What has been your biggest learning since you started?

How sore we are on our bodies as women. It's been eye-opening how no matter what shape or size we are we can always find flaws and are so mean to ourselves

What is the goal? The big vision of what you would like to achieve?

I want to help woman accept and express themselves through how they dress and enjoy what they wear - clothes should be fun!

And this is the feminist questionnaire identical for everyone

What is Feminism for you?

Saying No! to the insidious patriarchial conditioning we live under.

Equality and respect, tuning in to the phenomenal, unique powers we have as woman.

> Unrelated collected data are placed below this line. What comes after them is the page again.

DFT results

According to r²SCAN+rVV10//rev-vdW-DF2, CH3C(O)O* + O* → CH2C(O)O* + OH* on Ir(111) (remark: not checked against measurements) has a reaction energy at infinite separation of the adsorbed species of 0.55 eV.
According to r²SCAN with HSE06 band edges + a hydrogenic model with r²SCAN's band mass, substitutional H on the O site in WO3 (tungsten(VI) oxide) in P21/c, #14 (occupying 4e with 2 W neighbours at an average 1.91 Å) (remark: a lower state may be missing; the host's gap is unsure; this method missed its lab check) has a trap level Et − Ev (1+/0) of 3.09 eV and a trap depth Ec − Et (1+/0) of 0.01 eV.
At the BEEF-vdW on rev-vdW-DF2 geometries level, an ordered monolayer of the carboxylic acid C13H23F3O2 (R-COOH → RCOO* + ½ H2, R = 12,12,12-trifluorododecyl) on bare Mo(110) surface (packing density 4.77 molecules/nm², 1 per supercell) (remark: this kind of calculation missed its lab check; such changes were mostly too negative; a carboxylate has bent over, and binds through its carbon too) shows a work function difference (coated minus uncoated) of 0.73 eV.
According to PBEsol ΔSCF on r²SCAN+rVV10 geometries, an N atom (in C9H24HfN3; bonded to 2 C and Hf; one of 2 alike) of the adsorbed product of the step Hf(NEtMe)4 → Hf(NEtMe)3* + NEtMe* on bare Si(100) slab with p(2×2) dimer buckling (at a coverage of 0.85/nm²) (remark: its lab check passed, but had no case like this; the product may have lower forms) has a N 1s core ionization energy (relative to the vacuum level of the surface with no adsorbate, calibrated using one experimental peak) of 403.53 eV.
Calculated properties

Within DFT (LDA), Te-site Br (Br(Te)) (site 2 of 7) in Ge2 Sb4 Se1 Te7 (Pm) (1 in every 14 substituted) (remark: doubtful: it includes the strain energy of another functional's geometry) is found to have an energy of substitution of -0.36 eV. Si-site Ge (Ge(Si)) in Co3 Si1 (Fm-3m) (1 in every 8 substituted) was studied in DFT (LDA) (remark: doubtful: it includes the strain energy of another functional's geometry), where its energy of substitution equals 0.87 eV. Within r2SCAN+rVV10, Ag-site Zn (Zn(Ag)) (next to 12 Ag) in Ag3 Cu2 (P4/mmm) (1 in every 24 substituted) (remark: doubtful) is found to have an energy of substitution of -0.11 eV. Within DFT-r2SCAN, F-site O (O(F)) in F6 Ge1 Tl2 (Fm-3m) (1 in every 24 substituted) is found to have an energy of substitution of 3.82 eV. Cl substituting for O (next to 1 Ge and 1 Si) in GeSiN2O (Pc) (1 in 8) was studied in DFT-PBEsol (remark: doubtful: two programs disagree under PBEsol), where its energy of substitution equals 4.45 eV. Within MACE-MPA-0 (machine-learned potential), K substituting for Zr in orthorhombic CaZrO3 (Pnma) (1 in 8) is found to have an energy of substitution of 10.71 eV. Within DFT-r2SCAN, W substituting for Cu in TiCu2Al (Fm-3m) (1 in 16) is found to have an energy of substitution of 1.10 eV. Re-site Ta (Ta(Re)) in Nb2 Re1 Se8 W1 (Pmm2) (1 in every 4 substituted) was studied in HSE06+D3(BJ), where its energy of substitution equals -3.66 eV.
crystal & symmetry & system & method & Seebeck coefficient at 600 K and a carrier concentration of 1e+18 cm⁻³ [uV/K] & Seebeck coefficient at 600 K and a carrier concentration of 1e+19 cm⁻³ [uV/K] & Seebeck coefficient at 600 K and a carrier concentration of 1e+20 cm⁻³ [uV/K] & Seebeck coefficient at 600 K and a carrier concentration of 1e+21 cm⁻³ [uV/K] \\
\hline
ZrGeTeSe3 & Cmc21 & electrons & HSE06 with spin–orbit coupling & -586 & -389 & -205 & -62 \\
Y$_4$Te$_3$S$_4$ & C2/m & hole-type charge carriers & r2SCAN with spin–orbit coupling & 694 & 496 & 299 & 109 \\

Simulation summary

Crystal	Symmetry	Theory	Result
CsGdZnSe₃	Cmcm	r2SCAN+rVV10	theoretical smallest direct gap 2.60 eV
Cs2SnAs2	Ibam	HSE	theoretical smallest direct gap 2.00 eV
HgZn2F6	Pmn21	HSE	theoretical smallest direct gap 3.17 eV
KFeO₂	I4̄2d	HSE	theoretical smallest direct gap 4.74 eV; crystallographic density D_x 3.31 g/cc
NbIBr2Cl	P-1	HSE	theoretical smallest direct gap 1.71 eV
Cu₂In₂TiS₄	P4₂/mcm	HSE	theoretical smallest direct gap 1.87 eV
Na₂SnF₆	Fddd	HSE	theoretical smallest direct gap 7.47 eV
K₄PbO₃	P2₁	HSE	theoretical smallest direct gap 3.25 eV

First-principles data

IrPb [Cmcm] by DFT-r2SCAN → ΔH<sub>f</sub> 0.18 eV atom⁻¹
Ba4Ag2N [P21/m] by DFT-r2SCAN → ΔH<sub>f</sub> -0.34 eV atom⁻¹
HAlTeO5 [C2/c] by SCAN+rVV10 → ΔH<sub>f</sub> -1.71 eV atom⁻¹
Ni<sub>2</sub>SnSb [Pmmn] by r2SCAN+rVV10 (remark: doubtful: it includes the strain energy of another functional's geometry) → ΔH<sub>f</sub> -0.29 eV atom⁻¹
ZrBr2 [R-3] by vdW-DF-cx (remark: doubtful: it includes the strain energy of another functional's geometry) → ΔH<sub>f</sub> -1.62 eV atom⁻¹ [observed: ZrBr2 (phase not stated): formation enthalpy -96.7 kcal/mol (298 K)]
Ti<sub>2</sub>CoIn [C2/m] by DFT-r2SCAN → ΔH<sub>f</sub> -0.26 eV atom⁻¹
TaNb5B8 [C2] by DFT-HSE06 → ΔH<sub>f</sub> -0.91 eV atom⁻¹
Al<sub>2</sub>PBi [I-42d] by DFT-PBEsol → ΔH<sub>f</sub> -0.19 eV atom⁻¹
KYTe<sub>4</sub> [P4/nbm] by MS1 → ΔH<sub>f</sub> -1.04 eV atom⁻¹
NiPt<sub>2</sub>AgCu<sub>4</sub> [Pmm2] by DFT (LDA) (remark: doubtful: it includes the strain energy of another functional's geometry) → ΔH<sub>f</sub> 0.02 eV atom⁻¹
SrLaGaO<sub>4</sub> [I4mm] by DFT-HSE06 → ΔH<sub>f</sub> -2.81 eV atom⁻¹
BaSr<sub>2</sub>Te<sub>3</sub> [C2/c] by DFT (LDA) (remark: doubtful: it includes the strain energy of another functional's geometry) → ΔH<sub>f</sub> -1.76 eV atom⁻¹
Al5P2Sb3 [Imm2] by DFT-PBEsol → ΔH<sub>f</sub> -0.26 eV atom⁻¹
HfZr4N [P-1] by DFT-r2SCAN → ΔH<sub>f</sub> -0.68 eV atom⁻¹
TaNb<sub>2</sub>Ge<sub>2</sub> [P4/mbm] by PET-MAD-S 1.6 (machine-learned potential) → ΔH<sub>f</sub> -0.45 eV atom⁻¹
NaZnAsO<sub>4</sub> [I-4] by DFT-r2SCAN → ΔH<sub>f</sub> -1.70 eV atom⁻¹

{"formula": "ordered Zn0.25Cd0.75Te", "sg": "Pm-3m, cubic", "xc": "PET-OMAD-S (machine-learned potential)", "remark": "doubtful: the cell and its end members may not have kept one structure", "ΔE_mix vs. Fm-3m CdTe and Fm-3m ZnTe [meV per atom]": 20.47}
First-principles data

HSE06 gives a 2D sheet of orthorhombic Ge₄SSe₃ (space group No. 36) (1 monolayer) a computed smallest direct gap of 1.733 eV and a hole mass (harmonic mean over directions) of 0.203 m_e.

PBEsol gives the (11-20) surface of GaAl4AsSb4 (space group R3m) (8.6 Å film) a computed smallest direct gap of 1.107 eV.

r²SCAN predicts that a (0001) slab of AcAt₃ (~12 Å thick, outermost At replaced by Br) has a computed smallest direct gap of 2.803 eV.

LDA gives the (110) surface of LaCoC2 (space group Amm2) (11.8 Å film) (remark: doubtful: the gap is so narrow that the bands may be crossed or inverted) a computed smallest direct gap of 0.107 eV.

LDA gives a 2D sheet of monoclinic Sn₃HfS₄Se₄ (space group No. 8) (1 monolayer) a computed smallest direct gap of 0.503 eV.

r²SCAN gives a (010) slab of Zn₃Sr₂O₅ (approximately 8 Å thick, indexed in the unit cell of the ordered structure) a computed smallest direct gap of 2.179 eV.

HISS+SOC gives monoclinic PdTeO₃ (space group No. 11) a computed smallest direct gap of 3.426 eV and a hole mass (harmonic mean over directions) of 1.498 m_e.

PBEsol predicts that a (110) slab of cubic RhKRb₂F₆ (space group No. 225) (slab thickness = 6.3 Å) has a computed smallest direct gap of 2.041 eV.

PBEsol predicts that trigonal ThNa₂F₆ (space group No. 150) has a computed smallest direct gap of 6.750 eV.

r2SCAN+D3(BJ) predicts that a (001) slab of cubic HfS₂ (space group No. 227) (slab thickness = 5.1 Å) has a computed smallest direct gap of 1.918 eV.

HISS+SOC predicts that a (010) slab of orthorhombic CeSr₂O₄ (space group No. 55) (slab thickness = 15.4 Å) has a computed smallest direct gap of 4.695 eV.

PBEsol predicts that a (11-20) slab of trigonal Cd₃S₂Te (space group No. 156) (slab thickness = 4.3 Å) has a computed smallest direct gap of 2.078 eV.

HSE06+D3(BJ) predicts that monoclinic TiCu₂Te₃ (space group No. 11) (remark: doubtful) has a computed smallest direct gap of 0.361 eV.

HSE06 predicts that tetragonal AlZn₂AgSe₄ (space group No. 121) has a computed smallest direct gap of 2.162 eV and a hole mass (harmonic mean over directions) of 0.416 m_e.

HSE12s gives the (11-20) surface of Ca2AgAuAs2 (space group P-6m2) (8.8 Å film) a computed smallest direct gap of 1.064 eV.

HSE06 predicts that hexagonal RbFr₂Sb (space group No. 194) has a computed smallest direct gap of 0.500 eV.

MS1 gives a (110) slab of tetragonal GaNaO₂ (space group No. 122) (slab thickness = 5.5 Å) a computed smallest direct gap of 2.827 eV.

r²SCAN predicts that monoclinic CdFrI₃ (space group No. 12) has a computed smallest direct gap of 3.250 eV.

HSE06 predicts that monoclinic AlGa₂As₃ (space group No. 9) has a computed smallest direct gap of 1.718 eV.

HSE06 gives a (101) slab of TlSe-type InTlTe₂ (slab thickness = 10.8 Å) a computed smallest direct gap of 1.508 eV.

MS-B86bl predicts that a (11-20) slab of hexagonal SnHgCa (space group No. 186) (slab thickness = 9.6 Å) (remark: doubtful: the gap is so narrow that the bands may be crossed or inverted) has a computed smallest direct gap of 0.157 eV.

HISS+SOC gives a (001) slab of monoclinic GaBiO₃ (space group No. 14) (slab thickness = 3.8 Å) a computed smallest direct gap of 5.003 eV.

HISS predicts that CsLiI2 (space group P4/nmm) has a computed smallest direct gap of 5.236 eV.

LDA gives a 2D sheet of rhombohedral ZrS₂ (space group No. 166) (3L) a computed smallest direct gap of 1.506 eV.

Calculated properties

GaAlSb2 (space group C222), Te substituting for Sb, 16.7% Te by r2SCAN+SOC → mean density of states in a window of roughly ±0.4 eV centred on E_F 0.339 states/eV per atom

Computed values

With r2SCAN, we obtain for Ag2ZnO4 [I41/a] a calculated band gap of 1.05 eV.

compound	symmetry	theory	result
Ca3Si9B36C	R3m	r²SCAN	upper limit of the phonon spectrum 1060 1/cm; first moment of the normalized phonon density of states 611 1/cm; Debye temp. (from avg. phonon frequency) 1173 K; largest frequency gap in the phonon band structure 29 1/cm; ZPE 113.7 meV/atom; isochoric specific heat capacity (298 K) 0.826 kJ/(kg K)
Sr3SmRhO6	R-3c	r²SCAN	upper limit of the phonon spectrum 585 1/cm; highest zone-center longitudinal optical phonon frequency 585 1/cm; first moment of the normalized phonon density of states 283 1/cm; Debye temp. (from avg. phonon frequency) 543 K; largest frequency gap in the phonon band structure 19 1/cm; ZPE 52.6 meV/atom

Q: What does r2SCAN give for TiO2 [P63/mmc]?
A: The theoretical band gap is 3.8 eV.
As measured, TiO2 (phase not stated) has a band gap of 3.0 eV (298 K).

Q: What does HSE06+D3 give for C9H6FNO3Se [P-1, #2]?
A: The volume is 11 Å³ per atom.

Within HSE06, a single Se atom adsorbed on a suspended 2H-MoS2 monolayer (remark: such sites, shapes and spins missed their lab check) is found to have a height of the Se atom above the sheet's outer atomic plane (charge 0) of 2.06 Å and a Bader charge of the Se atom (charge 0) of -0.05 e. Within HSE06, an adatom of Se on free-standing monolayer 2H-WS2 (remark: such sites, shapes and spins missed their lab check) is found to have a height of the Se atom above the sheet's outer atomic plane (charge 0) of 2.06 Å, a Bader charge of the Se atom (charge 0) of -0.08 e, a net spin moment (charge -1) of 1 μB, a distance from the Se atom to its nearest neighbour, S (charge -1) of 2.17 Å, a height of the Se atom above the sheet's outer atomic plane (charge -1) of 2.22 Å and a Bader charge of the Se atom (charge -1) of -0.29 e.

{"compound": "lithium metaborate", "space_group": "P41212", "method": "r2SCAN", "theoretical band gap [eV]": 8.4, "experimental value": "LiBO2 (P21/c): optical gap 7.56 eV (vacuum-UV transmission cutoff)"}
{"compound": "Zn3Te2Se", "space_group": "Cc", "method": "HSE06", "theoretical band gap [eV]": 2.2}
{"compound": "Sb2Si3S6", "space_group": "I-43m", "method": "DD-RSH-CAM with spin-orbit coupling", "theoretical band gap [eV]": 2.2}
{"compound": "La4Ti5TcO18", "space_group": "P-3", "method": "HSE06", "theoretical band gap [eV]": 2.4}
{"compound": "Ba3Y2P4", "space_group": "P21/m", "method": "r2SCAN", "theoretical band gap [eV]": 0.0}
{"compound": "Sn3O2", "space_group": "C2221", "method": "r2SCAN+rVV10", "theoretical band gap [eV]": 0.0}
{"compound": "Cr5Ge", "space_group": "C2/m", "method": "r2SCAN", "theoretical band gap [eV]": 0.0}
{"compound": "PdMoO4", "space_group": "Pc", "method": "r2SCAN", "theoretical band gap [eV]": 0.6}
{"compound": "Sr2MnN3", "space_group": "Cmcm", "method": "HSE06", "theoretical band gap [eV]": 0.8}
{"compound": "Mn3CuPo4", "space_group": "I-42m", "method": "r2SCAN", "theoretical band gap [eV]": 0.0}
{"compound": "CaReO3", "space_group": "R-3c", "method": "HSE06", "theoretical band gap [eV]": 2.6}
{"compound": "La3BiS3", "space_group": "R3c", "method": "HSE06", "theoretical band gap [eV]": 0.8}
{"compound": "Ca2AlVO6", "space_group": "P21", "method": "HSE06", "theoretical band gap [eV]": 3.1}
{"compound": "InCrO3", "space_group": "Pnma", "method": "r2SCAN", "theoretical band gap [eV]": 1.6}
{"compound": "CaCu3Tc4O12", "space_group": "Im-3", "method": "r2SCAN+U", "theoretical band gap [eV]": 0.9}
{"compound": "Cu3Ga", "space_group": "I4/mmm", "system": "treated as non-magnetic", "method": "r2SCAN", "theoretical band gap [eV]": 0.0}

r2SCAN+rVV10//rev-vdW-DF2 run on the reaction BH2Cl* → BHCl* + H* on Mo(110) (remark: not checked against measurements) finished: reaction energy E_rxn, non-interacting separate adsorbates = -0.08 eV
optB88-vdW//rev-vdW-DF2 run on reaction CHC(O)CHCC(C)CC* + O* → CCC(C)CCHC(C)O* + OH* on the Ru(10-11) surface (remark: not checked against measurements) finished: reaction energy E_rxn, non-interacting separate adsorbates = 0.43 eV
optB88-vdW//r2SCAN+rVV10 run on (101) surface of α-cristobalite SiO2 with 4.9 single Si-OH groups per nm², reaction O-H* + HfCl4 → O-HfCl3* + HCl, 1.63 nm² surface unit cell (remark: not checked against measurements) finished: reaction energy to the adsorbed products, relative to the separated reactants = -0.85 eV, ΔE, separated reactants → separated products = -0.50 eV, reaction energy between isolated reactants and isolated products, surface annealed = -0.64 eV, E_des of the gaseous product = 0.35 eV
r2SCAN+rVV10//rev-vdW-DF2 run on *CH3CHCH2 → *CH3CHCH + *H over Co(0001) (remark: not checked against measurements) finished: reaction energy E_rxn, non-interacting separate adsorbates = 0.09 eV
optB88-vdW//rev-vdW-DF2 run on the reaction cyclo[CH2CH2CH2CH2CH2CH2]* → cyclo[CH2CH2CH2CH2CH2CH]* + H* on Ru/Si-terminated CsCl-type RuSi(110) (remark: not checked against measurements) finished: reaction energy E_rxn, non-interacting separate adsorbates = 0.51 eV
RPBE//rev-vdW-DF2 run on the reaction Mo(N(CH3)2)4* → Mo(CH3NCH2)(N(CH3)2)3* + H* on Mo/N-terminated β-Mo2N(001) (remark: this method puts whole depositions too far uphill) finished: reaction energy E_rxn, non-interacting separate adsorbates = -0.24 eV
rev-vdW-DF2 run on surface decomposition of C2H5* to C2H4* + H* on the Si termination of NbSi2(10-12) (remark: not checked against measurements) finished: reaction energy E_rxn, non-interacting separate adsorbates = 0.23 eV
HSE06-D3(BJ)//r2SCAN+rVV10 run on amorphous Al2O3 with 7.2 OH per nm², reaction O-H* + GaCl3 → O-GaCl2* + HCl, 1.11 nm² cell (remark: not checked against measurements; one patch of a glass that a learned potential made; other bonds change too; the slab has a lower form) finished: reaction energy to the adsorbed products, relative to the separated reactants = -1.20 eV, ΔE, separated reactants → separated products = -0.83 eV, E_des of the gaseous product = 0.37 eV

[SevenNet-l3i5 (machine-learned potential)] Cs₂TiPAs (space group Immm) (remark: without LO-TO splitting): highest Γ-point phonon frequency = 230 cm⁻¹
[MACE-MPA-0 (machine-learned potential)] Co₂AlNi (space group P6̄m2) (remark: without LO-TO splitting): highest Γ-point phonon frequency = 334 cm⁻¹
[DFT-PBEsol] InGaN2 (space group P-4m2), +1.5% uniaxial strain along [001] (remark: without LO-TO splitting): highest Γ-point phonon frequency = 613 cm⁻¹
[PET-MAD-S 1.6+D3(BJ) (machine-learned potential)] In₄Te₂SeS (space group P3m1) (remark: without LO-TO splitting): highest Γ-point phonon frequency = 245 cm⁻¹
[CHGNet 0.3.0 (machine-learned potential)] ordered In₀.₅Ga₀.₅Sb (space group P3m1), +2% (0001) biaxial strain (remark: without LO-TO splitting): highest Γ-point phonon frequency = 150 cm⁻¹
[PET-OMat-S (machine-learned potential)] ordered GaP₀.₅As₀.₅ (space group R3m), keeping the In₂PAs lattice (remark: without LO-TO splitting): highest Γ-point phonon frequency = 255 cm⁻¹
[optB88-vdW] WTe₂ (space group R3m) (remark: without LO-TO splitting): highest Γ-point phonon frequency = 229 cm⁻¹
[DFT-PBEsol] NiAl₂ (space group I4/mmm), shear strain of +4.5% between the [001] and [100] directions (remark: without LO-TO splitting): highest Γ-point phonon frequency = 452 cm⁻¹
[PET-OMAD-S+D3(BJ) (machine-learned potential)] InAl3As2N2 (space group C2) (remark: without LO-TO splitting): highest Γ-point phonon frequency = 656 cm⁻¹
[PBE+D3(BJ)] IrTe₂ (space group P3̄m1) (remark: without LO-TO splitting): highest Γ-point phonon frequency = 177 cm⁻¹
[DFT-PBEsol] GaAl₂B₃N₆ (space group P3m1), shear strain of +1.5% between the [112̄0] and [11̄00] directions (remark: without LO-TO splitting): highest Γ-point phonon frequency = 1206 cm⁻¹
[PET-OMAD-S (machine-learned potential)] SbNbAs₂I₂ (space group Imm2) (remark: without LO-TO splitting): highest Γ-point phonon frequency = 258 cm⁻¹
[PET-OMAD-S+D3(BJ) (machine-learned potential)] epsilon-InSe (space group P6̄m2), -1.6% (0001) biaxial strain (remark: without LO-TO splitting): highest Γ-point phonon frequency = 237 cm⁻¹; vs lab value: unstrained InSe (P-6m2): highest zone-centre phonon 226 cm⁻¹ (Raman scattering)
[MACE-MPA-0 (machine-learned potential)] Cd₂GeSiO₆ (space group R3) (remark: without LO-TO splitting): highest Γ-point phonon frequency = 699 cm⁻¹
[PET-OMat-S (machine-learned potential)] Rb₂Bi₃ (space group Fmmm) (remark: without LO-TO splitting): highest Γ-point phonon frequency = 113 cm⁻¹
[PET-OMat-S (machine-learned potential)] CoNbAl₆ (space group C2/m) (remark: without LO-TO splitting): highest Γ-point phonon frequency = 370 cm⁻¹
DFT results

We ran DFT (r2SCAN) on Cr1 K1 O2 [#12] and found that its magnetization M is 0.0 Bohr magnetons per atom. When As3 Bi1 Co2 Ni2 [#25] (at 20 GPa) is calculated with SevenNet-0 (machine-learned potential), the volume per atom is 14 Å^3/atom. When In1 Li2 Pd1 [#216] (+2.25% uniaxial strain along [111]) is calculated with rSCAN, the mean density of states in a window of roughly ±0.2 eV centred on E_F is 0.351 states/eV per atom and the average band velocity magnitude at E_F is 9.357 10⁵ m/s. We ran GFN1-xTB (tight binding) on Al5 As3 P2 [#160] (+1% biaxial strain in the (0001) plane) and found that its volume per atom is 22 Å^3/atom. When TaSbO5 [I4mm] (at 2.5 GPa) is calculated with DFT-PBEsol (remark: doubtful), the hole conductivity effective mass (directional harmonic mean) is 1.428 m0. We ran DFT (r2SCAN) on ZrPt3S4Se4 [P2/m] (remark: doubtful: the gap is so narrow that the bands may be inverted) and found that its hole conductivity effective mass (directional harmonic mean) is 0.549 m0. When CuSnO3 [C2/m] is calculated with rSCAN, the mean density of states in a window of roughly ±0.2 eV centred on E_F is 0.303 states/eV per atom, the spin polarisation in the vicinity of the Fermi level is -99.96 % and the largest single-site spin moment (m_max) is 0.626 μ_B. When Co2 Fe1 Mn1 [#99] (-1% uniaxial strain along [100]) is calculated with DFT-PBEsol (remark: doubtful), the c-axis lattice parameter is 6.993 Å, the density is 9.328 g cm⁻³, the mean nearest-neighbour (NN) spacing is 2.403 Å, the smallest first-neighbour distance of cobalt is 2.403 Å, the maximum distance from Co to its first-shell neighbors is 2.457 Å and the average transverse strain is 0.166 %. When Al4 Ni3 Pt1 [#65] is calculated with DFT (r2SCAN), the mean density of states in a window of roughly ±0.2 eV centred on E_F is 0.356 states/eV per atom. When CaZn2Sb2 [P-3m1] (at 1.5 GPa) is calculated with PET-OMAD-S (machine-learned potential), the volume per atom is 24 Å^3/atom. When CaZn2Sb2 (P-3m1) at ambient pressure is measured, the volume is 25.50 Å³/atom (diffraction). When Ge3 Pb1 [#160] (on the lattice of SnGe3) is calculated with DFT-PBE, the mean density of states in a window of roughly ±0.2 eV centred on E_F is 0.142 states/eV per atom. When C3 Ge1 Pb4 [#38] is calculated with PET-MAD-S 1.6 (machine-learned potential), the formation energy is 1.3 eV/atom. When ScRu2 [P63/mmc] (+1.5% biaxial strain in the (10-10) plane) is calculated with DFT (r2SCAN), the volume per atom is 16 Å^3/atom. When Co1 Ir7 Sc4 [#12] (+1.6% uniaxial strain along [001]) is calculated with DFT-PBE, the mean density of states in a window of roughly ±0.4 eV centred on E_F is 0.857 states/eV per atom. We ran rigid-ion Morse (force field) on Nd2 O3 [#164] and found that its volume per atom is 16 Å^3/atom. In the lab, Nd2 O3 (P321) shows a volume of 15.35 Å³/atom (diffraction). We ran DFT-PBEsol on ZnHgS2 [P-4m2] and found that its B_0 is 69 GPa.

DFT results

LAK on r2SCAN geometries gives an O atom (bonded to 3 In; 2.62 Å from the defect) at interstitial H (charge +1; as a hydroxyl; nearest metals Ga at 2.5 Å, In at 2.7 Å, In at 2.8 Å, Ga at 3.1 Å and In at 3.1 Å) in amorphous InGaZnO4 (remark: such values missed their lab check; a learned potential made the glass) a quadrupole coupling C_Q of ¹⁷O of 4.68 MHz.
Computed values

| Crystal | Case | Functional | Remark | ¹⁷O NMR quadrupolar coupling parameter C_Q [MHz] |
|---|---|---|---|---|
| a-InGaZnO4 (low density, 5.24 g/cc) | O atom (bonded to 1 In, 1 Ga and 1 Zn at 1.80 to 2.09 Å), defect-free, quenched sample 5 | r2SCAN with semicore states | such values missed their lab check; a learned potential made the glass | 5.74 |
When Cd substituting for Li (site 2 of 6) in Li3Mg2 (P3m1) (1 in 24) is calculated with DFT-PBEsol, the unit-cell parameter a is 3.083 Å, the unit cell dimension c is 25.17 Å, the mean dopant–neighbour distance over the 12 closest atoms is 3.026 Å and the relative variation of the volume per atom is -1.161 %.
We ran DFT-PBEsol on SnHfO<sub>4</sub> (Cmmm, No. 65) (under -0.75% of biaxial strain in the (001) plane ({001} on the underlying tetragonal axes)) and found that its unit-cell parameter a is 6.723 Å, its b-axis length is 6.774 Å and its unit cell dimension c is 3.211 Å.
Calculated properties

formula & functional & hole effective mass (harmonic mean over directions) [mₑ] \\
\hline
marcasite-type iron diphosphide & DFT (r2SCAN) & 1.637 \\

Which “everyday sexism” really bothers you?

Mansplaining - it drives me mad!

Do you remember when you start identifying as a Feminist and why?

I think I've always been feminist but didn't label it as such, I've never felt like I needed to conform to female norms but I'm also cognisant that I lived with internalised misogyny for years! I didn't recognise it until I started working with a career coach. I thought woman just made poor choices before I was aware of the patriarchial system that entirely works against us.

Who is your biggest feminist role model?

Without a doubt it's you! I am in awe of your work, you have taught me so much about myself and my internalised misogyny. I should shout out Sinead Sharkey too - the career coach I worked with that made me aware of the patriarchial system within organisations.

Other than you and Sinead, I think Tayrn Briumfit is very inspirational and more closely related to my work, her movie Embrace, highlighting the negative relationship most woman experience with their own body, is so powerful and should be mandatory viewing for every woman.

I've also recently discovered a woman Maud Gonne, an Irish republican revolutionary, suffragette, actress, and occultist. She led a phenomenally interesting life and very much bucked the expectation of women in her era, rebutting marriage proposals from the poet WB Yeats  - my mantra when I need it will be; be more Maud!

What is your favourite Feminist quote?

'Well behaved woman seldom make history' - Laurel Thatcher Ulrich. It's a bit basic bitch, I'm sure, but it lit me up years ago when I first heard it and it still does.

What is your proud feminist victory?

Whenever I work with a client who would have dressed to minimise and hide themselves - but find's acceptance of their body and finds absolute joy in dressing in a way that lights them up and gives them so much confidence. I believe this is a huge feminist victory!

What is your feminist recommendation?

  • Book:The Beauty Myth - Naomi Wolf
  • tv show: KIN - I don't know that it positions it's self as a feminist show but the female characters are so good!
  • Film: NYAD - the biopic telling the hugely inspirational story of open water swimmer Diana Nyad's record breaking swim. Resets the sociatal expectations on what woman can achieve and at what age.

What is your feminist call of action to whoever is reading?
There's only one you in this world - dress like you know it!